- Goal of the exercise
Gather up every line from the entries below that uses the word "smallest".

Collected data:

Simulation summary

PBEsol run on Ru2Th (space group Fd-3m), (001) plane strained biaxially by +2% (remark: without LO-TO splitting) finished: highest optical phonon frequency at Γ = 249 1/cm
PET-OMat-S (machine-learned potential) run on Li2Cu2MoS4 (space group I-42m) finished: bulk modulus B = 48 GPa
r²SCAN run on ZnMgGe2O6 (space group R3) finished: volume = 9.8 Å³/atom
PBEsol run on SnSi3C4 (space group P3m1), +3% biaxial strain in the (0001) plane finished: E_strained − E_unstrained = 29.56 meV/atom, ⟨σ∥⟩ (tension positive) = 12.86 GPa
r²SCAN run on Al2InSc3N6 (space group C2) finished: volume = 10.6 Å³/atom
PBE run on Ti4Ni4Ge7 (space group I4/mmm) finished: formation energy = -0.51 eV atom⁻¹
PET-OMat-S (machine-learned potential) run on NbTaS5 (space group I4mm) finished: volume = 34.8 Å³/atom
PBE run on Ge3Si3P4As2, two-dimensional crystal finished: VBM depth below vacuum = 5.39 eV
optB88-vdW run on HfO2 (space group Pbcn) finished: volume = 12.1 Å³/atom; vs measured: HfO2 (P21/c): volume 11.53 Å³/atom (diffraction)
PBEsol run on Zn3CdMgS5 (space group R3m) finished: hole effective mass (harmonic mean over directions) = 0.506 m0
PBEsol run on AuSbTe2 (space group R3m) finished: density of electronic states g(E) within roughly 0.2 eV on either side of the Fermi level = 0.573 states/eV per atom, average Fermi velocity = 8.671 10⁵ m/s
PBE run on PbGeC2 (space group P-4m2) finished: volume = 15.5 Å³/atom
PBEsol run on MoTaSe4, two-dimensional crystal, in-plane εxx = εyy = +1.2% finished: average nearest-neighbor distance ⟨dNN⟩ = 2.549 Å, vertical height h between the lowest and highest atoms = 3.315 Å, shortest bond length from Ta to its first coordination sphere = 2.570 Å, longest Ta–X distance (X = first-shell neighbor) = 2.582 Å
HSE06 run on Ge2HfTiO6 (space group P4/mmm), on the lattice of Sn2HfTiO6 finished: calculated band gap Eg = 2.19 eV
PBEsol run on Ga2In5PAs6 (space group R3m) finished: formation energy = -0.21 eV atom⁻¹
r²SCAN run on ZrGe3O8 (space group Immm) finished: electron band mass = 0.29 m0
r2SCAN+rVV10 run on CdI2-type HfSe2 finished: calculated band gap Eg = 0.81 eV; vs measured: band gap 1.1 eV
PBEsol run on NbCrSe4 (space group Cmmm) finished: magnetic moment = 0.44 μ_B/atom
HSE06 run on Nb2MgSr3O9 (space group P-3m1), +1% [11-20] uniaxial strain finished: calculated band gap Eg = 4.16 eV
PBE run on Mn2SeTe (space group P3m1) (remark: not the ground state) finished: crystallographic density Dx = 4.508 g/cc, average nearest-neighbor distance ⟨dNN⟩ = 2.612 Å, lattice constant a = 4.352 Å, length of lattice vector c = 7.107 Å, average distance from the Mn site to its 4 nearest neighbors = 2.669 Å
PBEsol run on α-quartz-type GaAsO4, (10-10) plane strained biaxially by -0.8% finished: length of lattice vector c = 11.40 Å, crystallographic density Dx = 4.207 g/cc, average nearest-neighbor distance ⟨dNN⟩ = 1.728 Å, shortest bond length from O to its first coordination sphere = 1.705 Å, longest O–X distance (X = first-shell neighbor) = 1.843 Å, ε⊥ (normal to the (10-10) plane) = 0.715 %; vs measured: unstrained GaAsO4 (P3121): a = 4.993, c = 11.366 Å (293 K, diffraction); unstrained GaAsO4 (hexagonal, P3121): density 4.2 g/cm³
Stillinger-Weber (force field) run on CdZnS2 (space group I-42d) finished: bulk modulus B = 72 GPa
revPBE run on CoFe3B4 (space group Imm2) finished: density of electronic states g(E) within roughly 0.2 eV on either side of the Fermi level = 0.518 states/eV per atom, spin polarisation of the electronic states near the Fermi level = -57.84 %, maximum site-projected spin moment = 1.713 μB
WC+SOC run on hcp Pd (space group P6_3/mmc) (remark: doubtful) finished: average Fermi velocity = 2.279 10⁵ m/s
PBEsol run on Pb2ScTaO6 (space group P4/mmm), on the lattice of Ba2ScTaO6 (remark: without LO-TO splitting) finished: highest optical phonon frequency at Γ = 718 1/cm; vs measured: unstrained Pb2ScTaO6 (Fm-3m): highest zone-centre phonon 830 cm⁻¹ (Raman scattering)
HSE06@PBE run on MoSe2, sheet, on the lattice of MoS2 finished: conduction band minimum below the vacuum level = 3.43 eV
PBE run on AlFeCrSb (space group P2_1), +1% [001] uniaxial strain finished: volume = 15.4 Å³/atom
PET-OMat-S (machine-learned potential) run on Al3Cu2 (space group P-3m1), (0001) plane strained biaxially by -0.8% finished: volume = 14.7 Å³/atom
rev-vdW-DF2 run on PbSi2C2Sn (space group P3m1), (0001) plane strained biaxially by -1.5% finished: lattice constant a = 3.108 Å, length of lattice vector c = 11.76 Å, crystallographic density Dx = 6.857 g/cc, average nearest-neighbor distance ⟨dNN⟩ = 2.105 Å, shortest bond length from Pb to its first coordination sphere = 2.812 Å, longest Pb–X distance (X = first-shell neighbor) = 3.108 Å
PBE run on Fe13Ni3 (space group P4/mmm) finished: density of electronic states g(E) within roughly 0.4 eV on either side of the Fermi level = 0.992 states/eV per atom, spin polarisation of the electronic states near the Fermi level = -37.68 %, maximum site-projected spin moment = 2.627 μB
PBE run on Cd5S4Se (space group R3m), at 2 gigapascals finished: hole effective mass (harmonic mean over directions) = 0.327 m0
LDA run on Mg5S3Se2 (space group R3m) finished: formation energy = -1.32 eV atom⁻¹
hexagonal close-packed Rh by DFT (PBE) -> calculated band gap 0.0 eV [lab value: Rh (Fm-3m): band gap = 0 eV (a metal, no gap)]
HfZrO4 in P21/m, (010) surface, 3.6 Å film by hybrid DFT (HSE06) -> calculated band gap 5.3 eV
hcp Cu (0001) surface, 6.2-Å-thick slab by optB88-vdW -> surface energy 1.5 J/m² [lab value: Cu (Fm-3m): mean surface energy = 1.7 J/m² (solid-vapor)]
Bi4GeTe7 in P-3m1, neutral germanium-on-bismuth antisite (Ge_Bi) (site 1 of 2), 36 atoms per supercell, pure elements as reference by PET-OMAD-S (machine-learned potential) (remark: doubtful: it includes the strain energy of another functional's geometry) -> defect formation energy 0.6 eV
Hf4Se3Te5 in P3m1, I substituting for Te (site 1 of 5), 1 in 15 by PBE+D3(BJ) -> density of states within about 0.4 eV of the Fermi level 0.271 states/eV per atom
PbS in P63mc, Sb substituting for S, 1 in 18 by DFT (LDA) (remark: doubtful) -> net spin moment of the cell 0.242 μB, largest spin moment on one atom 0.042 μB
CoNi4Si10 in Immm, neutral nickel vacancy (V_Ni) (site 1 of 2), 30 atoms per supercell, pure elements as reference by DFT (r2SCAN) (remark: doubtful: it includes the strain energy of another functional's geometry) -> defect formation energy 3.0 eV
Ruddlesden-Popper Ba2O4Sn in I4/mmm by HSE06@PBE -> calculated smallest direct gap 4.675 eV
ZrOS in P213 by DFT (LDA) -> calculated band gap 2.3 eV
alpha-quartz O2Si by non-SCC DFTB (tight binding) -> volume 12 Å³ per atom [lab value: volume = 12.62 Å³/atom (diffraction)]
GeO4Sn (001) surface in P21/c, 7.4-Å-thick slab by RPBE (remark: doubtful: it includes the strain energy of another functional's geometry) -> surface energy 1.1 J/m²
MgO2Zn in P3m1, neutral oxygen vacancy (V_O) (site 5 of 6), 48 atoms per supercell, pure elements as reference by DFT (PBEsol) -> defect formation energy 5.3 eV
double perovskite La2LiO6Ru (010) surface, 5.8-Å-thick slab by DFT (PBE) (remark: not the ground state) -> electron affinity 4.2 eV
BiBr3 in C2/m, isolated sheet, 1 monolayer by HSE06@PBE -> calculated smallest direct gap 3.925 eV
Al2As3Ga (010) surface in Imm2, 12.1-Å-thick slab by HSE06@PBE -> calculated smallest direct gap 2.255 eV
TiW2 in P-3m1, (0001) surface, 13.7 Å film by EAM (force field) -> surface energy 2.8 J/m²
Mo2S3Se in Cm, molybdenum-site tantalum (Ta_Mo) (site 4 of 4), with 12.5% tantalum by PBE+D3(BJ) -> lattice constant a 24.87 Å, lattice constant b 3.208 Å, lattice constant c 5.550 Å, mean distance from the doped site to its 6 nearest neighbours 2.469 Å, change in volume per atom 0.579 %
NaHg in Cmcm by DFT (PBE) -> lattice constant a 7.264 Å, lattice constant b 10.92 Å, lattice constant c 5.354 Å, density 6.995 g/cm³, mean distance to the nearest neighbour 3.173 Å, shortest distance between two atoms 3.146 Å [lab value: a = 7.19, b = 10.79, c = 5.21 Å (diffraction, on the paper's own axes)]
HfZrTi2O8 in Pm by DFT (PBE) -> volume 11 Å³ per atom
lithium-intercalated graphite (C6Li), (10-10) face, 3.7-Å-thick slab by MS2 (remark: doubtful: it includes the strain energy of another functional's geometry) -> surface energy 3.9 J/m²
matlockite ClFPb (100) surface in P4/nmm, 10.0-Å-thick slab by HSE06@PBE -> calculated band gap 4.5 eV [lab value: bulk ClFPb (P4/nmm): band gap = 5.2 eV (single crystal, reflection spectroscopy)]
AgBr2Cu (11-20) surface in P3m1, 8.3-Å-thick slab by DFT (LDA) -> electron affinity 4.3 eV
Br6Cd2CsRb in Fm-3m by MACE-MPA-0 (machine-learned potential) -> volume 36 Å³ per atom
baddeleyite-type HfO2 (001) surface, 5.2-Å-thick slab by SevenNet-l3i5 (machine-learned potential) -> surface energy 1.1 J/m²
SeTe (110) surface in P4/mmm, 11.5-Å-thick slab by PW91 (remark: doubtful) -> density of states within about 0.2 eV of the Fermi level 0.600 states/eV per atom
L10 NiPd by MACE-MPA-0 (machine-learned potential) -> volume 13 Å³ per atom
N2TiZr (110) surface in P4/mmm, 11.0-Å-thick slab by DFT (PBE) -> work function 2.4 eV
HfTiSe2Te2 in Pm, As substituting for Te (next to 1 Hf and 2 Ti), 1 in 8 by r2SCAN+D3(BJ) -> substitution energy 0.9 eV
C2GeSi7Sn2 in Cm by DFT (LDA) -> density of states within about 0.4 eV of the Fermi level 0.201 states/eV per atom
C5Hf8 in R-3m by PET-OMat-S (machine-learned potential) -> shear modulus (Hill average) 104.5 GPa, Young's modulus (Hill average) 261.2 GPa, elastic constant C11 330.6 GPa, elastic constant C12 93.92 GPa, elastic constant C13 97.53 GPa, elastic constant C33 322.9 GPa
Ba2TiHfO6 in Fm-3m by MACE-MPA-0 (machine-learned potential) -> volume 14 Å³ per atom
Al2N5Sc3 in C2/m by PET-MAD-S 1.6 (machine-learned potential) -> bulk modulus 212 GPa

- Result below
Ruddlesden-Popper Ba2O4Sn in I4/mmm by HSE06@PBE -> calculated smallest direct gap 4.675 eV
BiBr3 in C2/m, isolated sheet, 1 monolayer by HSE06@PBE -> calculated smallest direct gap 3.925 eV
Al2As3Ga (010) surface in Imm2, 12.1-Å-thick slab by HSE06@PBE -> calculated smallest direct gap 2.255 eV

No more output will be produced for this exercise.